* Document segment
Transient vs permanent AI error classification

Context and Problem Statement

generate-content retries AI generation and falls back to a commit-derived description when generation fails. Not all failures are worth retrying or hiding behind a generic fallback: a 401 Unauthorized means the API key is wrong — retrying wastes time and the fallback silently masks a configuration problem the user needs to fix.

Before this decision, all AI failures were treated uniformly: they either triggered retries or the fallback path, and none surfaced directly as user-visible configuration errors.

Considered Options

Treat all AI failures as transient — Simple. Every failure retries and falls back. User never sees an auth error directly; they get a commit-derived description with no indication of why AI generation failed.
Treat all AI failures as permanent — Conservative. Every failure surfaces as an error. Safe for auth errors but breaks the fallback path for network blips and rate limits.
Classify by HTTP status or error reason — Inspect the failure type and route accordingly: permanent failures surface as AutoPrConfigError; transient failures continue to the fallback.

Decision Outcome

Chosen option: classify by HTTP status or error reason, via isTransientAiError in src/auto-pr/errors.ts.

Classification rules

Error type	Condition	Classification
`AiProviderError`	status 401 or 403	Permanent — bad credentials or auth config
`AiProviderError`	status null, 429, 5xx, or other 4xx	Transient — network, rate limit, server error
`AiError` (Effect AI)	reason `AuthenticationError`	Permanent — invalid API key
`AiError` (Effect AI)	any other reason (including `InvalidRequestError`)	Transient
`DescriptionParseError`	—	Transient — schema decode failure; retry may succeed with a different model output
Anything else	—	Transient — unknown errors default to transient

InvalidRequestError (HTTP 400) is classified as transient even though it is technically a client error. Local llama.cpp servers can return 400 for model-limitation reasons (e.g. context overflow on a specific prompt) that may not reproduce on retry or that the fallback path handles fine. Treating it as permanent would break the fallback for local model users.

Consequences

Good: Auth errors surface immediately as AutoPrConfigError, naming the problem. Users don’t see a commit-derived description and wonder why AI generation silently failed.

* Work instruction
According to the decision record on AI error classification, which file contains isTransientAiError?

* Data extract
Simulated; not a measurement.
{"formula": "C28H34N8O8S2", "space_group": "P-1", "property": "orbital make-up of the electronic states", "method": {"name": "r²SCAN+rVV10, with Löwdin's projections of the states", "program": "our DFT code", "known_error": "In our tests on 61 crystals, our DFT code and VASP agreed within 0.05 eV on a centre and 1 point on a share nine times in ten, but another choice of orbitals often changes a share by 10 to 60% of itself, and typically moves a centre by 0.1 eV, or by 0.3 for an early metal's d and 0.7 for a metal's p."}, "notes": ["Our DFT code projects the states on free atoms' orbitals, made orthogonal by Löwdin's method, and our own script averages over energy, so counts and shares are approximate.", "A shell's centre is the mean energy of the middle 80% of its filled states, over all its element's atoms, and its marks are the means around their 10% and 90% points. Its count includes its share of the bonds, so a formally empty shell has one too.", "Energies are from the valence-band top, and states are counted down to −12 eV. A shell may have gaps between its marks, so its centre is a mean and needn't be a level. Weight in a distant band can pull a mark far out, and the centre too.", "The shares of the highest filled and the lowest empty state are means over any states that are degenerate with them. Those within 0.3 eV can differ, since a flatter band nearby can outweigh that state.", "The rest of the states lies in shells that aren't named, such as most elements' outer s, or in no orbital, as between the atoms.", "The remaining notes are on the crystal's structure and ground state.", "In a crystal of molecules, the gap in r²SCAN+rVV10 was typically 35 to 45% narrower than by G₀W₀ in our tests."], "caution": "Some of these results are doubtful; see the notes after them.", "values": {"filled_shells": {"C 2p": {"electrons_per_atom": 2.7, "centre_eV": -4.92, "lower_mark_eV": -9.5, "upper_mark_eV": -1.1}, "H 1s": {"electrons_per_atom": 0.6, "centre_eV": -6.44, "lower_mark_eV": -10.2, "upper_mark_eV": -3.1}, "O 2p": {"electrons_per_atom": 4.7, "centre_eV": -3.76, "lower_mark_eV": -7.7, "upper_mark_eV": -1.4}, "N 2p": {"electrons_per_atom": 3.9, "centre_eV": -5.25, "lower_mark_eV": -9.8, "upper_mark_eV": -0.9}, "S 3p": {"electrons_per_atom": 1.4, "centre_eV": -6.94, "lower_mark_eV": -10.0, "upper_mark_eV": -4.7}}, "shares_within_0.3_eV_of_the_valence_band_top_percent": {"C 2p": 39, "N 2p": 34, "O 2p": 16, "H 1s": 2, "the rest": 10}, "shares_within_0.3_eV_of_the_conduction_band_bottom_percent": {"N 2p": 49, "C 2p": 47, "the rest": 3}, "shares_of_the_highest_filled_state_percent": {"N 2p": 68, "C 2p": 12, "H 1s": 1, "the rest": 19}, "shares_of_the_lowest_empty_state_percent": {"N 2p": 49, "C 2p": 48, "H 1s": 1, "the rest": 3}}, "structure": {"cell": {"a": 6.039, "b": 7.249, "c": 17.479, "alpha": 88.76, "beta": 98.18, "gamma": 97.16}, "sites": [["C", "2i", -0.0013, 0.263, 0.303], ["C", "2i", 0.0433, 0.6771, 0.6264], ["C", "2i", 0.0632, 0.2429, 0.0771], ["C", "2i", 0.1254, 0.4359, 0.4205], ["C", "2i", 0.127, 0.2462, 0.7309], ["C", "2i", 0.1425, 0.1994, 0.6559], ["C", "2i", 0.2081, 0.3145, 0.2785], ["C", "2i", 0.3011, 0.2162, 0.7897], ["C", "2i", 0.3363, 0.4843, 0.3965], ["C", "2i", 0.3314, 0.1235, 0.6389], ["C", "2i", 0.3767, 0.4249, 0.3253], ["C", "2i", 0.4756, 0.9846, 0.457], ["C", "2i", 0.4946, 0.9067, 0.3024], ["C", "2i", 0.4891, 0.1404, 0.7731], ["H", "2i", -0.0191, 0.306, 0.744], ["H", "2i", 0.0111, 0.2211, 0.6089], ["H", "2i", 0.0641, 0.5241, 0.0781], ["H", "2i", 0.1317, 0.8234, 0.7338], ["H", "2i", 0.1132, 0.9718, 0.0771], ["H", "2i", 0.2048, 0.7148, 0.6066], ["H", "2i", 0.2357, 0.9238, 0.9217], ["H", "2i", 0.2393, 0.6871, 0.9049], ["H", "2i", 0.2407, 0.2672, 0.2232], ["H", "2i", 0.3263, 0.4487, 0.0791], ["H", "2i", 0.3187, 0.1261, 0.0419], ["H", "2i", 0.3264, 0.8825, 0.443], ["H", "2i", 0.3473, 0.9656, 0.3145], ["H", "2i", 0.3765, 0.8822, 0.181], ["H", "2i", 0.4664, 0.5686, 0.4343], ["H", "2i", 0.4461, 0.1153, 0.4268], ["H", "2i", 0.4611, 0.5348, 0.6938], ["O", "2i", 0.0476, 0.2545, 0.8945], ["O", "2i", 0.3306, 0.0842, 0.5636], ["O", "2i", 0.3749, 0.4831, 0.8906], ["O", "2i", 0.4257, 0.1685, 0.936], ["N", "2i", 0.099, 0.5115, 0.4919], ["N", "2i", 0.1507, 0.795, 0.9114], ["N", "2i", 0.1554, 0.4179, 0.0721], ["N", "2i", 0.1889, 0.1044, 0.0732], ["S", "2i", 0.2869, 0.2849, 0.8848]], "relaxed_in": "r²SCAN+rVV10", "starting_structure": "a measured one from the Crystallography Open Database"}, "ground_state": {"method": "r²SCAN+rVV10", "program": "our DFT code", "energy_above_hull_meV_per_atom": 194, "magnetic_order": "none"}, "notes_on_the_results": {"notes": ["What a shell has below the lowest energy that is counted, as in the 2s bands of N, O and F, is left out, so its count can be short. That limit may run through a band here, so the marks and centres of H 1s and S 3p may depend on it."]}, "run_times": {"this_property": ["Our DFT code, r²SCAN+rVV10 single point with density of states (80 atoms, 60 k-points, 320-point k-mesh for the density of states): 7.6 min on 16 vCPUs (Intel Xeon)."]}}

* Result for this exercise
src/auto-pr/errors.ts